Fighters from the Wagner group landed in Belarus from Russia on Saturday, according to Ukrainian and Polish sources, a day after Minsk announced the mercenaries were training the country’s army southeast of the city.

“Wagner is in Belarus,” Andriy Demchenko, a spokesman for the Ukrainian border agency, said in a statement on the Telegram messaging app. He said the movement of “separate groups” from Russia had been observed in Belarus.

Wagner fighters have been in Belarus since at least Tuesday, according to two individuals close to the fighters.

On Friday, the Belarusian defence ministry published a video purportedly showing Wagner fighters advising Belarusian soldiers at a military range near the town of Osipovichi.

Wagner’s relocation to Belarus was part of a settlement that halted the group’s mutiny attempt in June, when they took possession of a Russian military headquarters, marched on Moscow, and threatened to bring Russia to the brink of civil war, according to President Vladimir Putin.

Yevgeny Prigozhin, the Wagner head, has not been seen in public since leaving the southern Russian city of Rostov-on-Don late on 24 June.

Poland’s deputy minister coordinator of special services, Stanislaw Zaryn, said Warsaw also has confirmation of Wagner fighters’ presence in Belarus.

“There may be several hundred of them at the moment,” Zaryn said on Twitter.

Poland said this month it was bolstering its border with Belarus to address any potential threats.

While not sending his own troops to Ukraine, Belarusian President Alexander Lukashenko allowed Moscow to use Belarusian territory to launch its full-scale invasion on Ukraine in February 2022 and has since let his country be used as a base for Russian nuclear weapons.
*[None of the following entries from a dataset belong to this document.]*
Estimates for ideal, clean interfaces

Fm$\bar{3}$m Al(111)/P$\bar{3}$m1 BaMg$_{2}$Bi$_{2}$(0001) interface; ML-r2SCAN+rVV10 (remark: this method failed a lab check: work of separation); W$_{sep}$ 0.85 J/m^2
Rh(111) on BeO(10−10) (wurtzite structure); ML-r2SCAN+rVV10 (remark: this method failed a lab check: a work of adhesion's change between two substrates); W$_{sep}$ 0.95 J/m^2
C2/m Nb6C5(021) on Im-3m Fe(110); ML-r2SCAN+rVV10; W$_{sep}$ 3.17 J/m^2
Pm$\bar{3}$m K$_{3}$OI(100)/Fm$\bar{3}$m PbF$_{2}$(111) interface; ML-r2SCAN+rVV10; W$_{sep}$ 1.06 J/m^2
Pm$\bar{3}$n Nb$_{3}$Te(110)/F$\bar{4}$3m InSb(110) interface; ML-r2SCAN+rVV10 (remark: this method failed a lab check: work of separation); W$_{sep}$ 2.87 J/m^2
P6$_{4}$22 TaSi$_{2}$(10$\bar{1}$0)/Immm LiC(101) interface; ML-r2SCAN+rVV10 (remark: this method failed a lab check: work of separation); W$_{sep}$ 1.43 J/m^2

The Belarusian Hajun project, which monitors military activity in the country and which is viewed as an extremist formation by Belarusian authorities, said a large column of at least 60 vehicles entered Belarus overnight Friday from Russia.

It said the vehicles, including trucks, pickups, vans and buses, had licence plates of the self-styled Donetsk and Luhansk people’s republics in what is internationally recognised as eastern Ukraine. In a move widely condemned as illegal, Moscow moved last year to annex the republics, which have been Russian proxies since 2014.

Hajun said it appeared that a Wagner column was headed to Tsel in central Belarus, where foreign reporters were last week shown a camp with hundreds of empty tents.

Reuters could not independently verify the Belarusian Hajun report. There was no immediate comment from Russia or Belarus on the reports.